[Opening TEXT SEGMENT section]

API intermittently returned 502
Some requests were extremely slow
Hard to reproduce consistently

CloudWatch revealed several suspicious signals.

CloudWatch Signals

Unstable Connections

DatabaseConnections had been steady before, but started fluctuating with request volume after the update. In addition:

selectAttempt (number of SELECTs) nearly doubled
DB load clearly increased

I started to suspect connection pool behavior or query volume.

CPU Stuck High

CPUUtilization hovered around 70% consistently, not just spikes. That suggested:

not a single heavy query
something constantly keeping the DB busy

Narrowing Down the Cause

Reviewing the update changelog showed one key change.

Heavier Normalization

After the update:

Table count more than doubled
Many new join tables were added

Result:

JOINs exploded for reads
SQL per request became much more complex

It felt like the SQL layer was the real culprit, so I inspected the queries issued by the app.

EXPLAIN and Despair

Running EXPLAIN on the problematic queries showed full table scans everywhere.

[Closing TEXT SEGMENT section]

ABOUT THIS EXERCISE:
List, in order of appearance, all the CloudWatch metric names that are written as a single word in the database troubleshooting text above.

[Opening DATASET SECTION section]

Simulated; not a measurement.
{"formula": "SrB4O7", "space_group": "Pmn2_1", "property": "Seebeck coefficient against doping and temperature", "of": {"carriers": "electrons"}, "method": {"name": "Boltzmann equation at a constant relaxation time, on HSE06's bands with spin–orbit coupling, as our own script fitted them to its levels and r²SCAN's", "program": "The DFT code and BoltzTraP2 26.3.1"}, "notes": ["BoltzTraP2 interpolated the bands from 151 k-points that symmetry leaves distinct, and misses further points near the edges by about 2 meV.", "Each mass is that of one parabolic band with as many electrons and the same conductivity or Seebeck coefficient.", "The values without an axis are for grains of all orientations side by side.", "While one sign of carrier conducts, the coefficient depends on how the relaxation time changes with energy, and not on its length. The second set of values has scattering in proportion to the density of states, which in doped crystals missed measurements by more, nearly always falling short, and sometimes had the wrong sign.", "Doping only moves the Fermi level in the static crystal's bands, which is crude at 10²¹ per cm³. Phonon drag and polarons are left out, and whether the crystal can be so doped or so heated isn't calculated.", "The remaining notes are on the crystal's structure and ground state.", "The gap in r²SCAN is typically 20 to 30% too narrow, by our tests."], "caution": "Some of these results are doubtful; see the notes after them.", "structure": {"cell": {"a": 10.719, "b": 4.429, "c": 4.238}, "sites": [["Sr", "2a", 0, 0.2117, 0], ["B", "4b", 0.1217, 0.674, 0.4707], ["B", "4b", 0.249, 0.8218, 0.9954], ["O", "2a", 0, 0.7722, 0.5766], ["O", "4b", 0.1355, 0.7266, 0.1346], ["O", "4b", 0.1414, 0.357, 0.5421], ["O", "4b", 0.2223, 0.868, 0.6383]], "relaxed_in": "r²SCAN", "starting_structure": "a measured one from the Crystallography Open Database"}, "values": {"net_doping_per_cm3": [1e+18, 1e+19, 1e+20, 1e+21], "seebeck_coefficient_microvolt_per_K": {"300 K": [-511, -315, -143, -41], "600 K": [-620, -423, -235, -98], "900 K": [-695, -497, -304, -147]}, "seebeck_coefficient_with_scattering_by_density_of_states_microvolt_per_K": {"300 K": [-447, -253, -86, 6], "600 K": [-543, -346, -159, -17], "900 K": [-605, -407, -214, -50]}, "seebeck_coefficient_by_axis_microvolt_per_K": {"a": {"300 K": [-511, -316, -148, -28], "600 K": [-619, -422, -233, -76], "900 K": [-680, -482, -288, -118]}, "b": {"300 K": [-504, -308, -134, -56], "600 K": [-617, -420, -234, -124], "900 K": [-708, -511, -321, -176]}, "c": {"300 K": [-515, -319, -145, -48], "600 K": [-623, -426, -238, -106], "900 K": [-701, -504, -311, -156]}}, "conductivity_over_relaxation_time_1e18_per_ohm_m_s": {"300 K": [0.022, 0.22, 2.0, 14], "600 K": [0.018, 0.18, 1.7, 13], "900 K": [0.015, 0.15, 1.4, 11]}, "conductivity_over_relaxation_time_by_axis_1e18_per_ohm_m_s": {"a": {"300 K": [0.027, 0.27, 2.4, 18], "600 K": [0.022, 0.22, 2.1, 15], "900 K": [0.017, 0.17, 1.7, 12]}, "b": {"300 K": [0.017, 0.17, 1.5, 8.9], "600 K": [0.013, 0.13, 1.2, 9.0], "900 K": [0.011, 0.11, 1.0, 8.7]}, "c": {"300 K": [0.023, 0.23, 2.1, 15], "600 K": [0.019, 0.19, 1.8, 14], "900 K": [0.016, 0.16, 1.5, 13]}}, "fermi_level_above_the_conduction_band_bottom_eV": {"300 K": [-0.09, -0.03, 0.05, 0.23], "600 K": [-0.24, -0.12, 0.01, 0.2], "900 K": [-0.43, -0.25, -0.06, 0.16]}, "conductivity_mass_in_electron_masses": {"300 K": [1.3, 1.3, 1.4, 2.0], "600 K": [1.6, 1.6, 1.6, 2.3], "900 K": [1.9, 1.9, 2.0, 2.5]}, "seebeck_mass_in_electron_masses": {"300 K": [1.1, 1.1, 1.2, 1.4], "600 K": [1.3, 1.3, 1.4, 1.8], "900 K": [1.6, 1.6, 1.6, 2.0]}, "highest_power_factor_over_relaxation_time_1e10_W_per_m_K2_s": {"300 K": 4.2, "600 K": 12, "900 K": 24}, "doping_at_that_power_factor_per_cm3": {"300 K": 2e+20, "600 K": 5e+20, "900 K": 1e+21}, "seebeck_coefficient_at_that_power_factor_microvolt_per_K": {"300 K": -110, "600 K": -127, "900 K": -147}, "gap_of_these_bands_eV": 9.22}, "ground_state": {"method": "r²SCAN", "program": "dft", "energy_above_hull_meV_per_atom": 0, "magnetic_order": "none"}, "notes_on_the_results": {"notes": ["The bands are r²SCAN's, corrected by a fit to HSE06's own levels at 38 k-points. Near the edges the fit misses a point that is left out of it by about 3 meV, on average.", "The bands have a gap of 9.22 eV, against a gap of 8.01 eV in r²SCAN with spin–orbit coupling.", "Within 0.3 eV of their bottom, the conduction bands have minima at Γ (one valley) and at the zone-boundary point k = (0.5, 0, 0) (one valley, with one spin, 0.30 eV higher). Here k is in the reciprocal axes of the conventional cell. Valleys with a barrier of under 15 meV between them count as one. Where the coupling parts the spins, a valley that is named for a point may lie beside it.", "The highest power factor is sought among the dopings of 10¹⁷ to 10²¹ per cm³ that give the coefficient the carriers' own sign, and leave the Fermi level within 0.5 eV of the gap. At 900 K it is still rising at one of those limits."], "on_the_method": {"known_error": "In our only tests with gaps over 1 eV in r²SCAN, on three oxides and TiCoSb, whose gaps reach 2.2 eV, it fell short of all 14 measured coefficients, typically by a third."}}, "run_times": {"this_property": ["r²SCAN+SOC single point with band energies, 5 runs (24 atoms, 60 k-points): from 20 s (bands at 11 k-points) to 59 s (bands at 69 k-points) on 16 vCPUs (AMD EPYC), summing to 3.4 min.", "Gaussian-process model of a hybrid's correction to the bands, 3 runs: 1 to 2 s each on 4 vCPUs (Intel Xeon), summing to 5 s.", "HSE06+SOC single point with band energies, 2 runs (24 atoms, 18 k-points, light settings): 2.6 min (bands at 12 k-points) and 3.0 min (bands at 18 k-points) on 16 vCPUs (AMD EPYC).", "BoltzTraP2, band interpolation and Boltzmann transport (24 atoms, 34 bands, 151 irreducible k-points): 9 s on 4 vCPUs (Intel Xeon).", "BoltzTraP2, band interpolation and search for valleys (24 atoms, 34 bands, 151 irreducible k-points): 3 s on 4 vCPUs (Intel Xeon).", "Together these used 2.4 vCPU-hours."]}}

[Closing DATASET SECTION section]

EXERCISE ANSWER:
DatabaseConnections, selectAttempt, CPUUtilization